Workers deemed surplus to needs are offered up to three jobs in priority sectors where there have been persistent labour shortages, such as agriculture, construction, teaching and policing. Those who reject such job offers are paid 60% of their wages for up to six months and are expected to find work in the expanding non-state sectors of the economy: self-employment, cooperatives and small businesses. The success of this rationalisation process depends on two things: economically, on the expanding small-scale private and cooperative sector being able to quickly absorb most of these surplus state-sector workers to avoid large-scale unemployment; politically, the process must be carried out with maximum transparency and fairness and, it goes without saying, the understanding and consent of the majority of Cuban workers.
In earlier translations of commentaries published in the Cuban press, such as those of Luis Sexto in Juventud Rebelde, concerns have been raised about the "bureaucratic distortion" of this process and of workplace redundancy commissions being inadequately prepared. It must be done, but it must be done properly. It's also likely that the process of establishing urban cooperatives and small businesses and expanding the scope of self-employment is proceeding too slowly to absorb such large numbers of workers in such a short time-frame. The necessary organisational and legal frameworks to facilitate the expansion of the small-scale private and cooperative sectors are still being established. As far as I'm aware, regulations governing the establishment of urban cooperatives have yet to be published, and Cuba's state banks don't yet offer loans to set up urban cooperatives and small businesses. Many of the licences for self-employment and small businesses granted in recent months involve the legalisation of black-market operations, which will now be taxed and regulated.
The Cuban Communist Party (PCC) leadership's social base is the class-conscious vanguard of Cuba's working people organised in the Communist Party, a party of some 800,000 members with firm roots in the working class.
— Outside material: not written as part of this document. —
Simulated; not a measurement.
{"material": "amorphous SiO₂/largely crystalline HfO₂ with an oxide layer of 75% Ba and 25% B", "family": "dipole layers between amorphous silica and largely crystalline hafnia", "design": {"dopant": "B", "codopant": "Ba", "share": 75}, "added_cations_1e14_per_cm2": {"B": 1.81, "Ba": 5.44}, "method": "Learned potentials made this structure. NEP89 quenched the two films, and PET-MAD relaxed them, and then, with every mass set to 25 u, melted the middle of the stack at 5000 K, held it at 3200 K for 4.5 ps, cooled it to 1400 K in 9 ps and then to 100 K, and relaxed it. r²SCAN at 500 eV (PAW, Γ point, dipole correction) then relaxed it for up to 12 steps, towards 0.12 eV/Å. Atoms tagged 0 stayed where the potentials put them, and those tagged 2 moved as one body. The undoped stacks' and crystalline oxides' values were calculated beforehand in the DFT code, with the same PAW files. A threshold shift is the vacuum step of a blank, which is the same stack with a layer of HfO₂, less this stack's.", "check_against_measurements": "This method missed its check: for six elements, differences between mean shifts were 0.32 V off, where 0.25 was allowed and predicting no change gives 0.44. That supports a large change's direction, and not its size. The other quantities are unchecked. No measured shift was compared for B. No measured shift was compared for Ba.", "limits": "There is no silicon channel, gate metal or fixed charge, and the layer was put at the interface by hand. The potentials have no explicit long-range electrostatics. PET-MAD's energies favour large dipoles more than r²SCAN's do, so it probably exaggerates differences between layers. The slab's free faces can set its gap. The melt's height is fixed by an assumed volume for each oxide, which the added thickness mostly repeats.", "note": "This is one small glass. Its step scatters from glass to glass by 0.6 to 1.2 V, depending on the layer, so only the mean of many is a prediction. A state's shares are as the DFT code divides it among the atoms, and another division would give other shares.", "zero_of_the_shifts": "The blank only adds HfO₂ to HfO₂, which should shift nothing, yet its vacuum step lies 0.26 ± 0.05 V from that of the stack with no layer, for an unknown cause. So the zero of these shifts is unsure by about that much, and those from the blank were mostly more negative than the measured ones.", "threshold_shift_of_all_cells_V": {"mean": -1.201, "standard_error": 0.093, "cells": 127, "mean_from_the_stack_with_no_layer": -0.94}, "r2SCAN": {"vacuum_step_hafnia_less_silica_eV": 0.135, "slab_gap_eV": 3.887, "highest_filled_state_shares": {"O": 0.94, "Si": 0.0, "Hf": 0.06, "Ba": 0.0, "B": 0.0}, "lowest_empty_state_shares": {"O": 0.7, "Si": 0.14, "Hf": 0.05, "Ba": 0.11, "B": 0.01}, "threshold_shift_V": -1.225, "largest_force_left_eV_per_angstrom": 0.051, "dopants": {"B": {"effective_coordination_number": 2.92, "oxygen_bond_angstrom": 1.381, "share_of_its_oxygens_on_Si": 0.0, "share_of_its_oxygens_on_Hf": 0.83}, "Ba": {"effective_coordination_number": 5.22, "oxygen_bond_angstrom": 2.721, "share_of_its_oxygens_on_Si": 0.39, "share_of_its_oxygens_on_Hf": 0.61}}, "Si_O_Si_bridges": 45, "oxygens_on_one_Si": 6, "O_O_bonds": 0}, "structure_from_the_learned_potentials": {"cell_angstrom": [10.5, 10.5, 30.0], "elements": "O O O Si O O Si Si O O O O O O Si O O Si Si O O O Si O O Si Si Si Si O O O Si Si O O O O O O O O O Si O Si O O O O O O Si Si Si O Si O Si O Si O O Si O Si Si O O O O O O O Hf Hf O O O Hf O O O Hf O Hf Hf O O O O Hf O Hf O O Hf O Hf O Hf O O Hf O Hf O O O O O O Hf O O O O Hf Hf Hf O O O O O Hf O Hf O O O Hf Hf Hf O O Hf O Hf O O O O O O O O O O Ba Ba Ba O O B B Ba Ba Ba O O", "tags": "01010100010011000111100111110000001010000111001100110011100000001111001121211112211112222111111121111222212212222111221122211112121121122122112111111111111111111", "positions_angstrom": [[1.491, 1.993, 9.006], [2.143, 4.222, 10.415], [9.067, 2.102, 5.5], [5.057, 9.196, 11.504], [9.126, 8.83, 7.658], [3.325, 5.927, 12.134], [10.117, 4.784, 8.382], [3.852, 3.66, 6.669], [1.049, 8.034, 7.725], [5.402, 8.283, 10.209], [8.272, 7.332, 5.658], [5.706, 0.946, 8.227], [7.313, 2.158, 9.942], [0.178, 10.16, 9.254], [5.2, 6.271, 7.284], [8.322, 10.027, 5.463], [3.523, 3.583, 8.23], [0.571, 1.054, 9.955], [2.064, 4.896, 11.887], [3.447, 1.03, 12.929], [8.715, 8.99, 12.274], [2.605, 4.09, 5.757], [10.39, 8.672, 8.661], [1.537, 0.668, 11.231], [8.783, 6.482, 11.819], [8.414, 2.338, 11.162], [7.745, 10.084, 11.63], [10.054, 6.308, 10.85], [1.323, 4.971, 6.132], [8.034, 4.657, 5.854], [4.728, 7.453, 6.278], [4.507, 6.543, 8.731], [7.152, 0.854, 8.978], [3.943, 8.838, 6.574], [2.818, 7.822, 10.483], [4.949, 4.838, 6.58], [9.901, 4.946, 9.95], [9.481, 3.463, 7.678], [6.614, 1.457, 5.782], [8.233, 0.871, 7.76], [0.058, 4.29, 5.392], [7.531, 10.117, 10.002], [4.023, 10.215, 10.819], [4.007, 7.932, 9.383], [1.112, 4.947, 7.76], [1.286, 8.006, 6.112], [9.865, 1.982, 10.48], [3.637, 2.189, 10.48], [4.82, 10.1, 6.147], [6.773, 6.34, 7.545], [8.076, 3.575, 12.055], [10.217, 7.635, 9.915], [9.26, 3.594, 6.061], [5.319, 1.043, 6.637], [2.682, 3.028, 9.473], [1.864, 8.061, 13.129], [3.153, 0.936, 11.377], [9.29, 6.03, 7.743], [9.034, 8.709, 6.034], [0.013, 8.662, 5.384], [8.076, 6.075, 6.661], [2.578, 8.879, 5.724], [1.52, 6.485, 5.635], [8.101, 0.973, 6.137], [4.371, 8.224, 12.593], [2.931, 7.53, 12.121], [8.534, 7.513, 13.123], [0.814, 5.947, 11.799], [3.565, 8.89, 8.153], [4.25, 2.17, 6.241], [6.257, 9.926, 12.277], [8.272, 1.011, 12.18], [6.912, 5.433, 23.91], [7.82, 1.745, 18.978], [4.2, 5.67, 24.009], [5.395, 8.709, 19.674], [7.028, 7.221, 13.554], [6.886, 3.691, 20.607], [1.904, 5.37, 18.328], [4.317, 1.767, 24.049], [8.224, 0.318, 24.051], [0.918, 10.021, 16.485], [6.889, 7.415, 20.095], [3.349, 3.561, 19.039], [2.568, 2.101, 17.782], [6.982, 7.36, 23.223], [1.418, 3.626, 22.44], [5.279, 7.383, 24.442], [10.498, 3.55, 24.029], [8.576, 9.311, 18.883], [3.797, 7.594, 19.97], [8.268, 0.359, 17.699], [5.172, 2.366, 18.27], [8.706, 7.919, 20.289], [8.339, 1.398, 21.644], [2.036, 8.436, 17.935], [9.575, 9.14, 23.844], [1.926, 3.989, 20.52], [4.448, 0.776, 17.241], [5.296, 7.841, 17.848], [9.654, 1.875, 20.068], [8.041, 8.118, 24.616], [8.328, 6.243, 22.078], [9.191, 5.17, 23.603], [5.708, 2.017, 22.616], [0.896, 1.657, 16.764], [2.731, 2.177, 22.967], [4.911, 5.457, 22.194], [1.085, 10.469, 20.544], [2.346, 5.083, 23.446], [2.995, 0.059, 24.208], [8.5, 9.074, 22.134], [6.402, 3.939, 22.461], [1.176, 7.277, 20.656], [3.232, 9.527, 21.836], [4.554, 5.021, 18.456], [10.274, 6.83, 24.089], [4.19, 8.997, 23.679], [2.334, 9.058, 19.936], [3.34, 2.605, 14.105], [4.648, 3.717, 24.524], [5.508, 0.078, 24.169], [8.036, 3.357, 23.508], [9.826, 3.735, 19.645], [9.433, 6.469, 19.154], [5.941, 1.986, 20.045], [9.105, 1.485, 16.068], [9.402, 1.862, 23.386], [7.983, 3.636, 16.236], [0.223, 0.412, 23.996], [6.21, 0.051, 20.511], [3.56, 6.679, 17.934], [6.844, 0.177, 22.543], [0.515, 5.392, 19.766], [3.267, 9.803, 16.367], [2.894, 7.41, 23.905], [1.704, 0.281, 22.476], [1.968, 3.966, 13.175], [1.31, 6.888, 22.697], [5.815, 8.831, 22.276], [0.304, 1.98, 21.862], [0.132, 5.222, 21.98], [0.852, 8.856, 22.812], [4.198, 2.729, 20.587], [3.925, 10.151, 19.041], [9.675, 7.546, 14.225], [6.375, 0.085, 16.964], [4.486, 1.799, 15.531], [4.909, 3.612, 13.446], [6.122, 5.284, 11.933], [0.532, 10.028, 13.825], [7.272, 5.026, 18.427], [3.345, 6.626, 16.007], [10.372, 3.44, 16.547], [2.066, 9.404, 16.915], [9.116, 2.944, 16.297], [5.241, 8.212, 15.257], [0.978, 5.936, 15.202], [6.824, 2.261, 14.398], [10.211, 1.039, 18.383], [1.602, 1.834, 14.948]]}, "structure_after_r2SCAN": {"cell_angstrom": [10.5, 10.5, 30.0], "elements": "O O O Si O O Si Si O O O O O O Si O O Si Si O O O Si O O Si Si Si Si O O O Si Si O O O O O O O O O Si O Si O O O O O O Si Si Si O Si O Si O Si O O Si O Si Si O O O O O O O Hf Hf O O O Hf O O O Hf O Hf Hf O O O O Hf O Hf O O Hf O Hf O Hf O O Hf O Hf O O O O O O Hf O O O O Hf Hf Hf O O O O O Hf O Hf O O O Hf Hf Hf O O Hf O Hf O O O O O O O O O O Ba Ba Ba O O B B Ba Ba Ba O O", "tags": "01010100010011000111100111110000001010000111001100110011100000001111001121211112211112222111111121111222212212222111221122211112121121122122112111111111111111111", "positions_angstrom": [[1.491, 1.993, 9.006], [2.136, 4.271, 10.385], [9.067, 2.102, 5.5], [5.027, 9.223, 11.499], [9.126, 8.83, 7.658], [3.29, 5.993, 12.115], [10.117, 4.784, 8.382], [3.852, 3.66, 6.669], [1.049, 8.034, 7.725], [5.384, 8.269, 10.231], [8.272, 7.332, 5.658], [5.706, 0.946, 8.227], [7.322, 2.171, 9.914], [0.187, 10.163, 9.237], [5.2, 6.271, 7.284], [8.322, 10.027, 5.463], [3.523, 3.583, 8.23], [0.575, 1.052, 9.958], [2.044, 4.948, 11.864], [3.494, 1.015, 12.91], [8.678, 9.022, 12.27], [2.605, 4.09, 5.757], [10.39, 8.672, 8.661], [1.555, 0.667, 11.218], [8.76, 6.516, 11.824], [8.404, 2.361, 11.152], [7.709, 10.112, 11.634], [10.02, 6.327, 10.852], [1.323, 4.971, 6.132], [8.034, 4.657, 5.854], [4.728, 7.453, 6.278], [4.507, 6.543, 8.731], [7.152, 0.854, 8.978], [3.943, 8.838, 6.574], [2.786, 7.85, 10.454], [4.949, 4.838, 6.58], [9.88, 4.963, 9.944], [9.481, 3.463, 7.678], [6.614, 1.457, 5.782], [8.233, 0.871, 7.76], [0.058, 4.29, 5.392], [7.506, 10.122, 10.002], [4.046, 10.252, 10.747], [3.998, 7.932, 9.388], [1.112, 4.947, 7.76], [1.286, 8.006, 6.112], [9.861, 1.963, 10.483], [3.621, 2.226, 10.492], [4.82, 10.1, 6.147], [6.773, 6.34, 7.545], [8.083, 3.622, 12.01], [10.181, 7.65, 9.907], [9.26, 3.594, 6.061], [5.319, 1.043, 6.637], [2.667, 3.048, 9.478], [1.767, 8.131, 13.059], [3.17, 0.944, 11.365], [9.29, 6.03, 7.743], [9.034, 8.709, 6.034], [0.013, 8.662, 5.384], [8.076, 6.075, 6.661], [2.578, 8.879, 5.724], [1.52, 6.485, 5.635], [8.101, 0.973, 6.137], [4.286, 8.304, 12.588], [2.867, 7.585, 12.104], [8.492, 7.551, 13.125], [0.794, 5.984, 11.769], [3.565, 8.89, 8.153], [4.25, 2.17, 6.241], [6.224, 9.948, 12.273], [8.226, 1.044, 12.168], [6.921, 5.794, 23.823], [7.846, 2.043, 18.892], [4.209, 6.031, 23.923], [5.407, 9.011, 19.658], [6.969, 7.275, 13.505], [6.872, 4.035, 20.513], [1.867, 5.692, 18.185], [4.326, 2.128, 23.963], [8.233, 0.679, 23.965], [0.888, 10.198, 16.412], [6.884, 7.71, 20.062], [3.338, 3.833, 18.953], [2.553, 2.374, 17.677], [6.991, 7.721, 23.137], [1.427, 3.987, 22.354], [5.288, 7.744, 24.356], [10.507, 3.911, 23.942], [8.525, 9.607, 18.849], [3.789, 7.912, 19.919], [8.265, 0.638, 17.638], [5.184, 2.659, 18.174], [8.709, 8.193, 20.25], [8.348, 1.754, 21.551], [2.047, 8.699, 17.883], [9.584, 9.501, 23.758], [1.982, 4.369, 20.439], [4.451, 1.035, 17.212], [5.32, 8.131, 17.822], [9.707, 2.13, 19.984], [8.05, 8.479, 24.53], [8.336, 6.604, 21.992], [9.199, 5.53, 23.517], [5.716, 2.377, 22.53], [0.913, 1.844, 16.661], [2.74, 2.537, 22.881], [4.919, 5.818, 22.108], [1.074, 10.834, 20.442], [2.355, 5.443, 23.36], [3.004, 0.42, 24.122], [8.508, 9.434, 22.048], [6.411, 4.299, 22.375], [1.151, 7.621, 20.56], [3.225, 9.866, 21.74], [4.542, 5.302, 18.4], [10.282, 7.19, 24.003], [4.199, 9.357, 23.592], [2.318, 9.376, 19.878], [3.328, 2.664, 14.004], [4.656, 4.078, 24.438], [5.517, 0.438, 24.083], [8.044, 3.718, 23.421], [9.91, 3.987, 19.539], [9.408, 6.747, 19.087], [5.962, 2.318, 19.961], [9.096, 1.739, 15.959], [9.41, 2.222, 23.3], [8.056, 3.935, 16.088], [0.231, 0.773, 23.91], [6.203, 0.386, 20.418], [3.574, 6.978, 17.907], [6.853, 0.538, 22.457], [0.52, 5.702, 19.676], [3.255, 10.071, 16.305], [2.902, 7.771, 23.818], [1.713, 0.641, 22.389], [1.94, 4.011, 13.134], [1.319, 7.248, 22.611], [5.824, 9.192, 22.19], [0.322, 2.336, 21.78], [0.135, 5.569, 21.883], [0.861, 9.217, 22.726], [4.172, 2.97, 20.473], [3.921, 10.442, 18.962], [9.603, 7.606, 14.251], [6.374, 0.382, 16.843], [4.46, 2.064, 15.491], [4.879, 3.652, 13.27], [6.093, 5.35, 11.909], [0.482, 10.119, 13.806], [7.267, 5.336, 18.321], [3.39, 6.929, 15.968], [10.443, 3.65, 16.377], [2.066, 9.635, 16.847], [9.162, 3.194, 16.153], [5.252, 8.478, 15.235], [0.998, 6.086, 15.301], [6.816, 2.42, 14.43], [10.205, 1.288, 18.266], [1.587, 1.889, 14.821]]}, "run_times": ["melt and quench of 2 cells with the learned potential PET-MAD, 64 runs (161 atoms): 2,412 to 5,776 s each on 4 vCPUs (AMD EPYC, Intel Xeon).", "r²SCAN relaxation, 127 runs (161 atoms): 145 to 1,361 s each on 16 vCPUs (AMD EPYC, Intel Xeon).", "HSE06 single point, 4 runs (161 atoms): 415 to 1,049 s each on 16 vCPUs (AMD EPYC, Intel Xeon)."]}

The party leadership is extremely sensitive to this social base. It cannot impose its will on the majority of Cuban workers; it must persuade them of the necessity for unpopular measures — such as the workplace rationalisations and the gradual elimination of the ration card — in order to save the Revolution.
Expanded meeting of Council of Ministers
By Leticia Martinez Hernandez and Yaima Puig Meneses
Granma, March 1, 2011
General Raul Castro presided over the expanded meeting of the Council of Ministers on Friday, where he said that all the opinions gathered up to now — fruit of the debate on the Draft Economic and Social Policy Guidelines of the Party and the Revolution — will be analysed, independently of the numbers of people who have expressed them.
His comments followed the presentation of a preliminary report by Marino Murillo Jorge, vice-president of the Council of Ministers, on the discussions of the Guidelines. Granma has been authorised to publish in advance that as of February 7, 127,113 meetings had taken place with the participation of more than 7 million citizens, who made more than 2,346,000 interventions that resulted in 619,387 proposals for deletions, additions and modifications and expressions of doubt and concerns regarding the content of the Draft Guidelines. At the conclusion of this process the people will be provided with detailed information about its results which, in the opinion of Raul, constitute a formidable instrument for the work of the [Communist] Party and government leadership at the national, provincial and municipal levels.
The president of the Councils of State and of Ministers [Raul Castro] added that that updating of our [socialist-oriented economic] model is not a task of one day and not even one year, and that given its complexity it will take at least five years to carry through its implementation.
He affirmed that in this strategic activity there is no room for haste and improvisation, stressing that the greatest threat to the Revolution lies in the errors that we may commit. Given this, we have to work without rush but without rest, and promote order and discipline in everything we do, without losing sight of the importance of ensuring the meticulous preparation of all the cadres and specialists charged with the implementation of the changes we are going to introduce.
By way of example, Raul said that the process of rationalising state-sector payrolls is not an end in itself, but a means towards the recovery of efficiency and discipline in the work collectives, based on the principle of suitability and entitlement.
He said a task of this magnitude that affects, in one way or another, all citizens cannot be bound by inflexible timelines and that its rate of progress will depend on our capacity to create the organisational and legal conditions to guarantee its success, systematically controlling its development in such a way that the necessary corrections can be introduced opportunely and so that the existing deficiencies in state agencies can be rectified.
Taking into account the delay in the initiation of this process [of workplace rationalisations], he proposed that the timeline for its execution be adjusted, while reiterating the will of the Cuban state to leave nobody uncared for.